One of the main uses of orthogonality is to simplify the expression of a general polynomial in terms of a given monic set \(\{p_n\}\). In this, we can certainly express, \(\deg(q)=M\) as: \[q=\sum\limits_{k=0}^M a_k p_k\]
Orthogonality then gives \(\langle \lambda | p_k q \rangle = a_k \langle \lambda | p_k^2\rangle\). So \(a_k = \langle \lambda | p_k q \rangle/\langle \lambda | p_k^2\rangle\) is well defined and unique, so long as \(\langle\lambda | p_k^2\rangle\neq 0\)
Applying this reasoning to \(p_{n+1} - xp_n\), we already have that there are no terms \(a_k p_k\) for \(k\lt n-1\). Hence \(p_{n+1} = (x+a_n)p_n + b_np_{n-1}\). This is a “three-term recurrence relation”.

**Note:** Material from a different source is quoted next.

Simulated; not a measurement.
{"formula": "Rb4K3LiBr8", "space_group": "R-3m", "property": "refractive index and optical absorption", "method": {"name": "r²SCAN+rVV10 by independent particles, moved to HSE06's gap, without excitons, local fields, phonons or spin–orbit coupling", "program": "dft", "known_error": "In our tests on 54 crystals with direct gaps over 1.2 eV, it missed the refractive index measured below the gap by 3% on average, while Abbe numbers were about a quarter too high, and absorption near the edge was often only half the measured."}, "notes": ["The onsets rest on HSE06's gap, which is too narrow in such halides, and leave out excitons, which lower a real edge and so take back part of that error. In our tests on five, that gap lay from 1.5 eV under the measured edge of absorption to 0.3 above it.", "The remaining notes are on the crystal's structure and ground state.", "The gap of a halide in r²SCAN+rVV10 is typically 25 to 35% too narrow, by our tests."], "caution": "Some of these results are doubtful; see the notes after them.", "values": {"refractive_index_at_long_wavelengths": 1.63, "electronic_permittivity": 2.65, "refractive_index_at_589_nm": 1.65, "birefringence_at_long_wavelengths": 0.002, "birefringence_at_589_nm": 0.002, "abbe_number": 37, "onset_of_direct_absorption_at_1_per_μm_eV": 5.45, "onset_above_band_gap_eV": 0.02, "onset_of_direct_absorption_at_10_per_μm_eV": 6.24, "direct_absorption_at_589_nm_per_μm": 0, "efficiency_of_an_ideal_solar_cell_0.5_μm_thick_by_direct_absorption_percent": 0.0}, "structure": {"cell": {"a": 9.278, "c": 22.951}, "sites": [["Rb", "3a", 0, 0, 0], ["Rb", "9e", 0.5, 0, 0], ["K", "9d", 0.5, 0, 0.5], ["Li", "3b", 0, 0, 0.5], ["Br", "6c", 0, 0, 0.2454], ["Br", "18h", 0.1569, 0.8431, 0.5743]], "relaxed_in": "r²SCAN+rVV10", "starting_structure": "a calculated one from the Alexandria database"}, "ground_state": {"method": "r²SCAN+rVV10", "program": "dft", "energy_above_hull_meV_per_atom": 40, "magnetic_order": "none"}, "notes_on_the_results": {"notes": ["Every transition is moved up by 0.64 eV, which makes the least direct gap 5.44 eV, as in HSE06. That is also its band gap. The calculated cell is nearly 4 copies of a smaller one, whose bands it folds together, so the least direct gap here may be an indirect gap of that smaller cell.", "The transition across r²SCAN+rVV10's least direct gap, at Γ in this cell's folded zone, is allowed: its Kane energy 2|p|²/m is 6.96 eV, as a mean over polarisations (6.8 across c and 7.3 along c). That is summed over the 3 transitions within about 0.03 eV of the lowest.", "The polarisations' onsets lie close together: their spread, from where one reaches 1 per μm to where all do, is 0.01 eV.", "Up to 12 eV, the mean ε₂, smoothed by 0.1 eV, has peaks of 3.9 at 7.9 eV and 4.2 at 10.6 eV.", "Spin–orbit coupling, which is left out, narrows the band gap by 0.17 eV, and may move the onsets by as much.", "The remaining notes are on the crystal's structure and ground state.", "The crystal's relaxation began in space group C2/m with 16 atoms in the primitive cell, and ended within 0.03 Å of the higher symmetry of space group R-3m."]}, "run_times": {"this_property": ["HSE06 single point (16 atoms, 2×2×2 k-mesh): 12 s on 16 vCPUs (Intel Xeon).", "r²SCAN+rVV10 single point with independent-particle optics (16 atoms, 3×3×3 k-mesh, 158 bands, k·p interpolation between the k-points): 1.9 min on 4 vCPUs (Intel Xeon).", "r²SCAN+rVV10 single point with independent-particle optics (16 atoms, 3×3×3 k-mesh, 1 k-point for the optics, 52 empty bands): 61 s on 4 vCPUs (Intel Xeon).", "Together these used 15 vCPU-minutes."]}}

Assuming we already know \(\lambda, p_n, p_{n-1}\), we can apply orthogonality to determine \(a_n, b_n\): \[0=\langle \lambda | p_{n+1}p_{n-1}\rangle = \langle \lambda | x p_n p_{n-1}\rangle + b_n \langle \lambda | p_{n-1}^2\rangle \implies b_n=-\langle \lambda | x p_n p_{n-1}\rangle/\langle \lambda | p_{n-1}^2\rangle = -\langle \lambda | p_n^2\rangle/\langle \lambda | p_{n-1}^2\rangle\] \[0=\langle \lambda | p_{n+1}p_n\rangle = \langle \lambda | x p_n^2\rangle + a_n \langle \lambda | p_n^2\rangle \implies a_n=-\langle \lambda | x p_n^2\rangle/\langle \lambda | p_n^2\rangle\]